We can thus assume the existence of three variants in Early Proto-West Germanic: *hwehla-, *hwewla-, and *hweɣla-. In West Germanic there was a tendency for consonants to undergo gemination (or, in plain English, doubling) when followed by *j or by one of the liquid consonants, *r or *l. Before *j the doubling was regular and affected all consonants except *z and *r (which soon merged as *r). Before *r and *l, it was sporadic and restricted to non-sonorants. Some speakers doubled the second *h of *hwehla-, so a new pronunciation,*hwehhla-, was added to the already existing pool of variants.[2]  At a later stage of Proto-West Germanic the stem dropped its final vowel in the nominative/accusative singular. The four variants competing at that time were as follows: *hwehl, *hwehhl, *hwewl, and *hweɣl.

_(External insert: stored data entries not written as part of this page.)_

Relaxed structures from a DFT study of SiH3Cl adsorbed on Si-terminated NiSi2(111)

They can include metastable forms and reference structures, such as a clean host or a free molecule. Learned potentials proposed many of the starting structures, and made any amorphous part.

A slab (ClH3Ni36Si73), relaxed in rev-vdW-DF2 with the first 54 atoms held:
113
Lattice="11.5344 0 0 -5.7672 9.9891 0 0 0 30" pbc="T T F"
Si 0 2.22 6
Si 3.845 2.22 6
Si 7.69 2.22 6
Si -1.922 5.55 6
Si 1.922 5.55 6
Si 5.767 5.55 6
Si -3.845 8.879 6
Si 0 8.879 6
Si 3.845 8.879 6
Ni 1.922 1.11 6.785
Ni 5.767 1.11 6.785
Ni 9.612 1.11 6.785
Ni 0 4.44 6.785
Ni 3.845 4.44 6.785
Ni 7.69 4.44 6.785
Ni -1.922 7.769 6.785
Ni 1.922 7.769 6.785
Ni 5.767 7.769 6.785
Si 0 0 7.57
Si 3.845 0 7.57
Si 7.69 0 7.57
Si -1.922 3.33 7.57
Si 1.922 3.33 7.57
Si 5.767 3.33 7.57
Si -3.845 6.659 7.57
Si 0 6.659 7.57
Si 3.845 6.659 7.57
Si 1.922 1.11 9.139
Si 5.767 1.11 9.139
Si 9.612 1.11 9.139
Si 0 4.44 9.139
Si 3.845 4.44 9.139
Si 7.69 4.44 9.139
Si -1.922 7.769 9.139
Si 1.922 7.769 9.139
Si 5.767 7.769 9.139
Ni 0 0 9.924
Ni 3.845 0 9.924
Ni 7.69 0 9.924
Ni -1.922 3.33 9.924
Ni 1.922 3.33 9.924
Ni 5.767 3.33 9.924
Ni -3.845 6.659 9.924
Ni 0 6.659 9.924
Ni 3.845 6.659 9.924
Si 0 2.22 10.709
Si 3.845 2.22 10.709
Si 7.69 2.22 10.709
Si -1.922 5.55 10.709
Si 1.922 5.55 10.709
Si 5.767 5.55 10.709
Si -3.845 8.879 10.709
Si 0 8.879 10.709
Si 3.845 8.879 10.709
Si -1.888 3.31 12.272
Si 1.957 3.31 12.272
Si 5.801 3.31 12.271
Si -3.811 6.64 12.271
Si 0.034 6.64 12.271
Si 3.88 6.64 12.271
Si -5.733 9.969 12.271
Si -1.888 9.969 12.271
Si 1.957 9.969 12.272
Ni 0.037 2.198 13.063
Ni 3.882 2.198 13.064
Ni 7.726 2.198 13.064
Ni -1.887 5.529 13.063
Ni 1.96 5.529 13.062
Ni 5.804 5.528 13.066
Ni -3.808 8.857 13.065
Ni 0.037 8.858 13.066
Ni 3.882 8.857 13.065
Si 1.962 1.087 13.85
Si 0.039 4.417 13.846
Si 5.807 1.087 13.852
Si 9.651 1.087 13.851
Si 3.884 4.417 13.852
Si 7.729 4.417 13.852
Si -1.884 7.746 13.852
Si 1.962 7.746 13.852
Si 5.807 7.746 13.853
Si 0.056 2.186 15.443
Si 3.902 2.187 15.443
Si 7.745 2.187 15.443
Si -1.868 5.518 15.441
Si 1.979 5.518 15.441
Si 5.823 5.517 15.446
Si -3.79 8.846 15.444
Si 0.056 8.848 15.445
Si 3.901 8.847 15.444
Ni 0.056 4.407 16.149
Ni 1.979 1.077 16.155
Ni 5.823 1.077 16.159
Ni 9.668 1.077 16.156
Ni 3.9 4.407 16.16
Ni 7.746 4.407 16.16
Ni -1.867 7.737 16.159
Ni 1.979 7.737 16.159
Ni 5.823 7.737 16.161
Si -1.865 3.296 16.88
Si 1.976 3.296 16.879
Si 5.823 3.297 16.885
Si -3.789 6.627 16.886
Si 0.055 6.627 16.877
Si 3.9 6.627 16.886
Si -5.711 9.958 16.886
Si -1.868 9.957 16.885
Si 1.979 9.957 16.885
H 1.31 5.102 19.735
H -1.139 5.104 19.759
Cl 0.085 2.479 20.018
Si 0.091 4.525 20.364
H 0.107 4.731 21.837

A slab (ClH3Ni36Si73), relaxed in rev-vdW-DF2 with the first 54 atoms held:
113
Lattice="11.5344 0 0 -5.7672 9.9891 0 0 0 30" pbc="T T F"
Si 0 2.22 6
Si 3.845 2.22 6
Si 7.69 2.22 6
Si -1.922 5.55 6
Si 1.922 5.55 6
Si 5.767 5.55 6
Si -3.845 8.879 6
Si 0 8.879 6
Si 3.845 8.879 6
Ni 1.922 1.11 6.785
Ni 5.767 1.11 6.785
Ni 9.612 1.11 6.785
Ni 0 4.44 6.785
Ni 3.845 4.44 6.785
Ni 7.69 4.44 6.785
Ni -1.922 7.769 6.785
Ni 1.922 7.769 6.785
Ni 5.767 7.769 6.785
Si 0 0 7.57
Si 3.845 0 7.57
Si 7.69 0 7.57
Si -1.922 3.33 7.57
Si 1.922 3.33 7.57
Si 5.767 3.33 7.57
Si -3.845 6.659 7.57
Si 0 6.659 7.57
Si 3.845 6.659 7.57
Si 1.922 1.11 9.139
Si 5.767 1.11 9.139
Si 9.612 1.11 9.139
Si 0 4.44 9.139
Si 3.845 4.44 9.139
Si 7.69 4.44 9.139
Si -1.922 7.769 9.139
Si 1.922 7.769 9.139
Si 5.767 7.769 9.139
Ni 0 0 9.924
Ni 3.845 0 9.924
Ni 7.69 0 9.924
Ni -1.922 3.33 9.924
Ni 1.922 3.33 9.924
Ni 5.767 3.33 9.924
Ni -3.845 6.659 9.924
Ni 0 6.659 9.924
Ni 3.845 6.659 9.924
Si 0 2.22 10.709
Si 3.845 2.22 10.709
Si 7.69 2.22 10.709
Si -1.922 5.55 10.709
Si 1.922 5.55 10.709
Si 5.767 5.55 10.709
Si -3.845 8.879 10.709
Si 0 8.879 10.709
Si 3.845 8.879 10.709
Si -1.888 3.31 12.271
Si 1.956 3.31 12.272
Si 5.801 3.31 12.272
Si -3.811 6.64 12.272
Si 0.035 6.64 12.271
Si 3.878 6.64 12.271
Si -5.733 9.97 12.272
Si -1.888 9.97 12.271
Si 1.956 9.969 12.271
Ni 0.037 2.199 13.066
Ni 3.881 2.199 13.064
Ni 7.726 2.197 13.062
Ni -1.884 5.529 13.062
Ni 1.959 5.529 13.065
Ni 5.803 5.529 13.063
Ni -3.808 8.859 13.064
Ni 0.037 8.858 13.066
Ni 3.881 8.858 13.065
Si 7.729 4.417 13.846
Si 1.962 1.087 13.852
Si 5.806 1.088 13.852
Si 9.651 1.087 13.851
Si 0.039 4.418 13.851
Si 3.884 4.417 13.851
Si -1.884 7.747 13.852
Si 1.962 7.747 13.853
Si 5.806 7.747 13.85
Si 0.056 2.188 15.445
Si 3.899 2.188 15.443
Si 7.745 2.187 15.441
Si -1.866 5.519 15.441
Si 1.978 5.519 15.444
Si 5.821 5.519 15.444
Si -3.79 8.849 15.443
Si 0.055 8.848 15.446
Si 3.899 8.847 15.444
Ni 7.745 4.408 16.148
Ni 1.978 1.079 16.159
Ni 5.823 1.079 16.16
Ni 9.667 1.077 16.159
Ni 0.056 4.409 16.159
Ni 3.9 4.408 16.157
Ni -1.868 7.737 16.16
Ni 1.977 7.738 16.161
Ni 5.822 7.738 16.156
Si -1.868 3.299 16.876
Si 1.979 3.299 16.885
Si 5.822 3.301 16.88
Si -3.792 6.627 16.879
Si 0.055 6.628 16.886
Si 3.901 6.628 16.887
Si -5.712 9.956 16.885
Si -1.868 9.958 16.885
Si 1.978 9.958 16.886
H -2.547 5.129 19.732
H 7.752 3.014 19.752
Cl 6.105 5.396 20.016
Si 7.874 4.367 20.36
H 8.06 4.272 21.832

A slab (ClH3Ni36Si73), relaxed in rev-vdW-DF2 with the first 54 atoms held:
113
Lattice="11.5344 0 0 -5.7672 9.9891 0 0 0 30" pbc="T T F"
Si 0 2.22 6
Si 3.845 2.22 6
Si 7.69 2.22 6
Si -1.922 5.55 6
Si 1.922 5.55 6
Si 5.767 5.55 6
Si -3.845 8.879 6
Si 0 8.879 6
Si 3.845 8.879 6
Ni 1.922 1.11 6.785
Ni 5.767 1.11 6.785
Ni 9.612 1.11 6.785
Ni 0 4.44 6.785
Ni 3.845 4.44 6.785
Ni 7.69 4.44 6.785
Ni -1.922 7.769 6.785
Ni 1.922 7.769 6.785
Ni 5.767 7.769 6.785
Si 0 0 7.57
Si 3.845 0 7.57
Si 7.69 0 7.57
Si -1.922 3.33 7.57
Si 1.922 3.33 7.57
Si 5.767 3.33 7.57
Si -3.845 6.659 7.57
Si 0 6.659 7.57
Si 3.845 6.659 7.57
Si 1.922 1.11 9.139
Si 5.767 1.11 9.139
Si 9.612 1.11 9.139
Si 0 4.44 9.139
Si 3.845 4.44 9.139
Si 7.69 4.44 9.139
Si -1.922 7.769 9.139
Si 1.922 7.769 9.139
Si 5.767 7.769 9.139
Ni 0 0 9.924
Ni 3.845 0 9.924
Ni 7.69 0 9.924
Ni -1.922 3.33 9.924
Ni 1.922 3.33 9.924
Ni 5.767 3.33 9.924
Ni -3.845 6.659 9.924
Ni 0 6.659 9.924
Ni 3.845 6.659 9.924
Si 0 2.22 10.709
Si 3.845 2.22 10.709
Si 7.69 2.22 10.709
Si -1.922 5.55 10.709
Si 1.922 5.55 10.709
Si 5.767 5.55 10.709
Si -3.845 8.879 10.709
Si 0 8.879 10.709
Si 3.845 8.879 10.709
Si -1.889 3.311 12.271
Si 1.956 3.311 12.271
Si 5.801 3.31 12.27
Si -3.811 6.639 12.272
Si 0.034 6.64 12.272
Si 3.878 6.639 12.271
Si -5.734 9.97 12.272
Si -1.888 9.97 12.272
Si 1.955 9.97 12.271
Ni 0.036 2.2 13.063
Ni 3.882 2.2 13.063
Ni 7.725 2.199 13.065
Ni -1.886 5.528 13.065
Ni 1.959 5.528 13.067
Ni 5.803 5.527 13.062
Ni -3.808 8.858 13.063
Ni 0.036 8.858 13.066
Ni 3.879 8.858 13.062
Si 1.962 1.088 13.847
Si 9.65 1.088 13.848
Si 5.806 7.746 13.844
Si 5.806 1.088 13.853
Si 0.038 4.418 13.853
Si 3.884 4.417 13.853
Si 7.728 4.418 13.853
Si -1.884 7.747 13.853
Si 1.961 7.747 13.854
Si 0.054 2.191 15.441
Si 3.901 2.189 15.443
Si 7.743 2.189 15.444
Si -1.868 5.518 15.445
Si 1.978 5.518 15.447
Si 5.821 5.516 15.44
Si -3.788 8.848 15.443
Si 0.054 8.848 15.447
Si 3.897 8.847 15.441
Ni 5.821 7.735 16.145
Ni 1.979 1.081 16.151
Ni 5.821 1.078 16.161
Ni 9.665 1.079 16.153
Ni 0.055 4.408 16.16
Ni 3.9 4.408 16.16
Ni 7.744 4.408 16.16
Ni -1.868 7.738 16.161
Ni 1.977 7.738 16.162
Si -1.868 3.297 16.885
Si 1.977 3.296 16.885
Si 5.822 3.299 16.884
Si -3.794 6.629 16.884
Si 0.054 6.628 16.887
Si 3.903 6.628 16.886
Si -5.71 9.959 16.863
Si -1.871 9.958 16.888
Si 1.978 9.959 16.886
H 4.525 8.654 19.616
Cl -4.127 8.715 20.041
H -0.314 0.881 20.1
Si 5.497 9.422 20.441
H 5.239 9.213 21.891

A slab (ClH3Ni36Si73), relaxed in rev-vdW-DF2 with the first 54 atoms held:
113
Lattice="11.5344 0 0 -5.7672 9.9891 0 0 0 30" pbc="T T F"
Si 0 2.22 6
Si 3.845 2.22 6
Si 7.69 2.22 6
Si -1.922 5.55 6
Si 1.922 5.55 6
Si 5.767 5.55 6
Si -3.845 8.879 6
Si 0 8.879 6
Si 3.845 8.879 6
Ni 1.922 1.11 6.785
Ni 5.767 1.11 6.785
Ni 9.612 1.11 6.785
Ni 0 4.44 6.785
Ni 3.845 4.44 6.785
Ni 7.69 4.44 6.785
Ni -1.922 7.769 6.785
Ni 1.922 7.769 6.785
Ni 5.767 7.769 6.785
Si 0 0 7.57
Si 3.845 0 7.57
Si 7.69 0 7.57
Si -1.922 3.33 7.57
Si 1.922 3.33 7.57
Si 5.767 3.33 7.57
Si -3.845 6.659 7.57
Si 0 6.659 7.57
Si 3.845 6.659 7.57
Si 1.922 1.11 9.139
Si 5.767 1.11 9.139
Si 9.612 1.11 9.139
Si 0 4.44 9.139
Si 3.845 4.44 9.139
Si 7.69 4.44 9.139
Si -1.922 7.769 9.139
Si 1.922 7.769 9.139
Si 5.767 7.769 9.139
Ni 0 0 9.924
Ni 3.845 0 9.924
Ni 7.69 0 9.924
Ni -1.922 3.33 9.924
Ni 1.922 3.33 9.924
Ni 5.767 3.33 9.924
Ni -3.845 6.659 9.924
Ni 0 6.659 9.924
Ni 3.845 6.659 9.924
Si 0 2.22 10.709
Si 3.845 2.22 10.709
Si 7.69 2.22 10.709
Si -1.922 5.55 10.709
Si 1.922 5.55 10.709
Si 5.767 5.55 10.709
Si -3.845 8.879 10.709
Si 0 8.879 10.709
Si 3.845 8.879 10.709
Si -1.888 3.31 12.272
Si 1.957 3.31 12.272
Si 5.802 3.31 12.271
Si -3.811 6.64 12.271
Si 0.034 6.64 12.271
Si 3.88 6.64 12.271
Si -5.733 9.969 12.271
Si -1.888 9.969 12.271
Si 1.957 9.969 12.272
Ni 0.037 2.198 13.063
Ni 3.883 2.198 13.064
Ni 7.727 2.199 13.064
Ni -1.886 5.529 13.063
Ni 1.961 5.529 13.062
Ni 5.805 5.528 13.066
Ni -3.808 8.857 13.065
Ni 0.037 8.858 13.066
Ni 3.882 8.857 13.065
Si 0.04 4.417 13.846
Si 1.962 1.087 13.85
Si 5.807 1.087 13.852
Si 9.652 1.087 13.851
Si 3.885 4.417 13.852
Si 7.73 4.417 13.852
Si -1.883 7.746 13.852
Si 1.963 7.746 13.851
Si 5.807 7.746 13.853
Si 0.056 2.186 15.443
Si 3.902 2.187 15.443
Si 7.745 2.187 15.443
Si -1.867 5.518 15.441
Si 1.98 5.518 15.441
Si 5.823 5.517 15.446
Si -3.789 8.847 15.444
Si 0.056 8.848 15.445
Si 3.902 8.847 15.444
Ni 0.057 4.407 16.148
Ni 1.979 1.077 16.156
Ni 5.824 1.077 16.16
Ni 9.668 1.077 16.156
Ni 3.901 4.407 16.16
Ni 7.747 4.407 16.16
Ni -1.867 7.737 16.159
Ni 1.98 7.737 16.159
Ni 5.824 7.737 16.161
Si -1.864 3.296 16.88
Si 1.977 3.296 16.879
Si 5.823 3.297 16.886
Si -3.788 6.627 16.886
Si 0.056 6.627 16.876
Si 3.9 6.627 16.885
Si -5.711 9.958 16.887
Si -1.867 9.958 16.885
Si 1.98 9.958 16.885
H -1.173 5.089 19.739
H 1.276 5.14 19.739
Cl 0.107 2.491 20.021
Si 0.064 4.539 20.359
H 0.058 4.752 21.83

A slab (ClH3Ni36Si73), relaxed in rev-vdW-DF2 with the first 54 atoms held:
113
Lattice="11.5344 0 0 -5.7672 9.9891 0 0 0 30" pbc="T T F"
Si 0 2.22 6
Si 3.845 2.22 6
Si 7.69 2.22 6
Si -1.922 5.55 6
Si 1.922 5.55 6
Si 5.767 5.55 6
Si -3.845 8.879 6
Si 0 8.879 6
Si 3.845 8.879 6
Ni 1.922 1.11 6.785
Ni 5.767 1.11 6.785
Ni 9.612 1.11 6.785
Ni 0 4.44 6.785
Ni 3.845 4.44 6.785
Ni 7.69 4.44 6.785
Ni -1.922 7.769 6.785
Ni 1.922 7.769 6.785
Ni 5.767 7.769 6.785
Si 0 0 7.57
Si 3.845 0 7.57
Si 7.69 0 7.57
Si -1.922 3.33 7.57
Si 1.922 3.33 7.57
Si 5.767 3.33 7.57
Si -3.845 6.659 7.57
Si 0 6.659 7.57
Si 3.845 6.659 7.57
Si 1.922 1.11 9.139
Si 5.767 1.11 9.139
Si 9.612 1.11 9.139
Si 0 4.44 9.139
Si 3.845 4.44 9.139
Si 7.69 4.44 9.139
Si -1.922 7.769 9.139
Si 1.922 7.769 9.139
Si 5.767 7.769 9.139
Ni 0 0 9.924
Ni 3.845 0 9.924
Ni 7.69 0 9.924
Ni -1.922 3.33 9.924
Ni 1.922 3.33 9.924
Ni 5.767 3.33 9.924
Ni -3.845 6.659 9.924
Ni 0 6.659 9.924
Ni 3.845 6.659 9.924
Si 0 2.22 10.709
Si 3.845 2.22 10.709
Si 7.69 2.22 10.709
Si -1.922 5.55 10.709
Si 1.922 5.55 10.709
Si 5.767 5.55 10.709
Si -3.845 8.879 10.709
Si 0 8.879 10.709
Si 3.845 8.879 10.709
Si -1.888 3.31 12.272
Si 1.957 3.31 12.271
Si 5.801 3.31 12.271
Si -3.811 6.64 12.272
Si 0.035 6.64 12.271
Si 3.878 6.64 12.271
Si -5.733 9.969 12.271
Si -1.888 9.969 12.272
Si 1.957 9.968 12.271
Ni 0.037 2.198 13.064
Ni 3.882 2.198 13.066
Ni 7.726 2.197 13.062
Ni -1.885 5.529 13.063
Ni 1.96 5.529 13.065
Ni 5.803 5.529 13.063
Ni -3.808 8.858 13.064
Ni 0.037 8.858 13.065
Ni 3.882 8.858 13.066
Si 0.04 4.417 13.85
Si 7.729 4.417 13.846
Si 1.962 1.087 13.852
Si 5.807 1.087 13.852
Si 9.652 1.087 13.852
Si 3.884 4.417 13.851
Si -1.883 7.747 13.851
Si 1.962 7.746 13.853
Si 5.807 7.746 13.852
Si 0.057 2.187 15.443
Si 3.9 2.187 15.445
Si 7.745 2.186 15.441
Si -1.866 5.518 15.443
Si 1.978 5.518 15.444
Si 5.822 5.518 15.441
Si -3.789 8.848 15.443
Si 0.056 8.847 15.444
Si 3.901 8.847 15.446
Ni 7.745 4.407 16.149
Ni 1.978 1.077 16.159
Ni 5.823 1.077 16.159
Ni 9.668 1.078 16.16
Ni 0.057 4.407 16.155
Ni 3.9 4.408 16.159
Ni -1.866 7.737 16.157
Ni 1.978 7.737 16.161
Ni 5.823 7.737 16.16
Si -1.866 3.3 16.878
Si 1.977 3.298 16.885
Si 5.823 3.298 16.877
Si -3.787 6.626 16.881
Si 0.054 6.626 16.887
Si 3.901 6.627 16.886
Si -5.711 9.957 16.886
Si -1.867 9.956 16.885
Si 1.978 9.958 16.886
H 7.772 2.953 19.726
H 6.544 5.072 19.764
Cl -2.104 5.325 20.02
Si 7.662 4.294 20.363
H 7.492 4.17 21.835
Cu 10.174 0 8.056
Cu -0.727 1.259 8.056
Cu 3.634 1.259 8.056
Cu 7.994 1.259 8.056
Cu 1.454 2.518 8.056
Cu 5.814 2.518 8.056
Cu 10.174 2.518 8.056
Cu -0.727 3.776 8.056
Cu 3.634 3.776 8.056
Cu 7.994 3.776 8.056
Cu -2.907 5.035 8.056
Cu 1.454 5.035 8.056
Cu 5.814 5.035 8.056
Cu -0.727 6.294 8.056
Cu 3.634 6.294 8.056
Cu 7.994 6.294 8.056
Cu -2.907 7.553 8.056
Cu 1.454 7.553 8.056
Cu 5.814 7.553 8.056
Cu -5.087 8.811 8.056
Cu -0.727 8.811 8.056
Cu 3.634 8.811 8.056
Cu -2.907 10.07 8.056
Cu 1.454 10.07 8.056
Cu 5.814 10.07 8.056
Cu 2.173 1.25 10.127
Cu 6.532 1.248 10.139
Cu 10.893 1.247 10.138
Cu 0.01 2.523 10.101
Cu 4.372 2.524 10.105
Cu 8.726 2.52 10.114
Cu 2.185 3.756 10.096
Cu 6.531 3.757 10.104
Cu 10.891 3.754 10.093
Cu -0.026 5.021 10.088
Cu 4.336 5.026 10.133
Cu 8.713 5.02 10.11
Cu -2.196 6.315 10.104
Cu 2.17 6.284 10.072
Cu 6.525 6.308 10.111
Cu -0.009 7.515 10.108
Cu 4.367 7.519 10.101
Cu 8.703 7.513 10.115
Cu -2.181 8.808 10.104
Cu 2.149 8.806 10.079
Cu 6.535 8.805 10.098
Cu -4.377 10.073 10.106
Cu -0.008 10.072 10.102
Cu 4.367 10.075 10.1
Cu -2.174 11.306 10.108
Cu 2.176 11.326 10.078
Cu 6.542 11.308 10.12
Cu 0.73 1.26 12.145
Cu -1.446 2.584 12.126
Cu 2.907 2.582 12.124
Cu 7.266 2.592 12.15
Cu 0.728 3.809 12.15
Cu -1.474 5.05 12.078
Cu 2.848 5.067 12.144
Cu 7.255 5.062 12.081
Cu 2.89 7.568 12.077
Cu -3.623 8.778 12.067
Cu 0.735 8.764 12.12
Cu 5.038 8.785 12.104
Cu 2.902 10.022 12.091
Cu -3.634 11.23 12.146
Cu 0.748 11.239 12.141
Cu 9.444 1.235 12.154
Cu 5.089 1.258 12.15
Cu 5.098 3.784 12.189
Cu 9.46 3.759 12.187
Cu -3.626 6.32 12.207
Cu 0.731 6.263 12.163
Cu 5.055 6.327 12.222
Cu -1.427 7.521 12.192
Cu 7.262 7.535 12.195
Cu -1.429 10.073 12.189
Cu 7.268 10.052 12.193
Cu 5.05 11.232 12.187
S 3.486 1.257 13.865
S 7.858 1.252 13.883
S 12.278 1.259 13.879
C 1.46 4.976 13.859
S 5.021 5.027 14.08
S 9.73 5.02 14.06
S -1.047 8.818 14.062
S 7.057 8.791 14.072
H 0.973 4.075 14.262
H 2.468 4.99 14.292
H 0.922 5.83 14.295
H -1.198 4.123 14.675
H -1.215 5.904 14.75
H 1.184 8.071 14.715
H -3.883 7.923 14.805
H -3.909 9.695 14.832
H 1.013 9.826 14.845
H 7.087 4.131 14.945
H 7.125 5.901 14.875
C -1.768 4.996 15.003
C -4.479 8.796 15.086
C 0.52 8.872 15.055
H 0.916 0.215 15.19
H 5.294 2.133 15.181
C 6.515 5.039 15.154
H 5.182 0.362 15.301
H 9.656 0.405 15.25
C 4.61 1.294 15.331
C 8.986 1.262 15.35
H 9.58 2.177 15.272
C 0.276 1.081 15.373
H 0.909 1.972 15.411
C -2.031 4.928 16.496
C 0.196 8.723 16.531
H 7.555 0.306 16.636
H 3.046 0.642 16.645
C 12.522 0.919 16.628
C 8.166 1.216 16.624
C 3.804 1.431 16.608
H 7.46 2.054 16.626
H 3.261 2.384 16.596
C 6.111 5.114 16.616
C -4.823 8.763 16.563
H 5.425 11.305 16.569
H 11.774 1.719 16.679
H 10.392 4.079 16.716
H -0.411 7.821 16.681
H 5.395 4.314 16.844
H -2.573 5.826 16.815
H 5.586 6.059 16.799
H 7.697 7.849 16.787
H -5.493 9.596 16.806
H -0.43 9.564 16.853
H -0.218 3.877 16.979
H -0.062 5.617 17.043
H 2.073 7.81 17.055
H -2.88 8.038 17.133
H -3.044 9.773 17.232
C -0.737 4.79 17.293
H 8.052 5.77 17.28
H 2.049 9.55 17.256
H 7.822 4.045 17.369
C 1.449 8.644 17.397
C -3.572 8.833 17.433
C 7.318 5.002 17.544
H 1.082 0.185 17.814
H 5.246 0.409 17.833
H 5.434 2.149 17.817
H 9.734 0.428 17.868
C 0.296 0.943 17.892
C 9.033 1.268 17.877
C 4.684 1.351 17.851
H 9.649 2.175 17.853
H 0.816 1.906 17.958
C -0.99 4.759 18.793
C 1.106 8.466 18.871
C -3.887 8.714 18.918
C 6.938 5.127 19.013
H 0.566 7.529 19.033
C 3.887 1.448 19.144
H -1.653 3.931 19.06
H -1.472 5.683 19.126
H -4.351 7.75 19.141
H 5.527 11.06 19.124
H 7.591 0.343 19.207
H 3.168 0.629 19.223
C 12.563 0.705 19.156
C 8.21 1.243 19.158
H 7.541 2.106 19.211
H 3.325 2.385 19.189
H 6.482 6.099 19.217
H 0.465 9.278 19.225
H -4.585 9.494 19.235
H 11.788 1.466 19.272
H 6.211 4.359 19.297
H -0.064 4.64 19.359
H 2.001 8.449 19.495
H -2.986 8.802 19.53
H 7.807 5.02 19.665
H 0.112 0.732 20.047
H 8.848 1.259 20.043
H 4.54 1.407 20.018

A molecule (AlC6H15S), relaxed in r2SCAN+rVV10:
23
AlC6H15S
C 1.451 0.478 1.98
C 0.231 1.375 2.14
C 0.002 2.313 0.958
C -0.157 1.623 -0.39
S -1.629 0.517 -0.423
H 1.316 -0.239 1.167
H 2.349 1.062 1.761
H 1.641 -0.096 2.888
H 0.338 1.982 3.044
H -0.66 0.759 2.284
H -0.881 2.929 1.149
H 0.853 3.001 0.872
H 0.734 1.046 -0.642
H -0.302 2.365 -1.175
Al -0.886 -1.322 -1.33
C -2.172 -2.766 -1.533
H -3.16 -2.511 -1.147
H -1.838 -3.67 -1.017
H -2.289 -3.04 -2.586
C 0.975 -1.436 -1.907
H 1.213 -0.667 -2.647
H 1.68 -1.299 -1.083
H 1.192 -2.405 -2.362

Soon afterwards, the West Germanic-speaking Angles, Saxons and Jutes embarked on their conquest of Britain. A few centuries later Old English began to be written down regularly. Which ancestral forms survived into literary Old English? The answer is quite surprising: none had been eliminated. Descendants of all the West Germanic variants can be identified in the Old English corpus:
  • hwēol ~ hwīol < *hwehl and *hwewl (from both sources)
  • hweohhol (hweohl- when inflected) < *hwehhl
  • hweowol ~ hweowul ~ hweowel (hweowl-) < *hwewl
  • hweogul ~ hweogel (hweogl-)[3] < *hweɣl
To be sure, their relative frequency was non-uniform; hwēol was by far the most common form, followed by hweow(V)l (which was about half as frequent), with the others lagging behind; but the competition was by no means over yet.

In Middle English times (11th-15th c.) this variety was drastically reduced. The variant whẹ̄l /hweːl/ (from OE hwēol) increased its frequency at the expense of all alternative forms, ousting them almost completely.[4] The variants whewel, wheghel, and even whefyl (apparently with with /f/ from /x/, as in laughter an enough) lingered on for some time, but remained vanishingly rare and dialectally restricted. Their last remaining traces can be found in proper names, for example in the surname Whewell. You must have heard of William Whewell (1794–1866), the scholar who coined the words scientist and physicist, but you probably didn’t know his name was a fancy variant of wheel.

As you can well imagine, similarly complicated stories could be spun to present the evolution of the ‘wheel’ word and its variants in other Northwest Germanic languages. There are numerous interesting problems that I can’t discuss here for want of space. For example: what happened to Germanic *xʷexʷla- in High German? where did the odd-looking Old Frisian variants fiāl and t(h)iāl come from?  Well, I have to stop somewhere. There are other words waiting to be discussed.

[REDUPLICATION: back to the table of contents]


[1] The mergers *o, *a > *a (for short vowels) and *ō, *ā > *ō (for long vowels) are also characteristically Germanic.

[2] There was a phonetic difference between medial *-h- and *-hh- surrounded by vowels or sonorants. The former underwent gradual weakening into a half-voiced glottal glide [ɦ] and was eventually dropped in the individual histories of the West Germanic languages, while  *-hh- retained a strong velar articulation [xx] and survived much longer.

[3] OE g was still a voiced velar fricative, [ɣ], in this context.

[4] It was spelt in about twenty different ways, which however indicate more or less the same pronunciation. Rarer dialectal forms with Middle English /iː/ existed as well. The vowel of Modern English wheel /(h)wiːl/, however, comes from Middle English /eː/ via the Great Vowel Shift.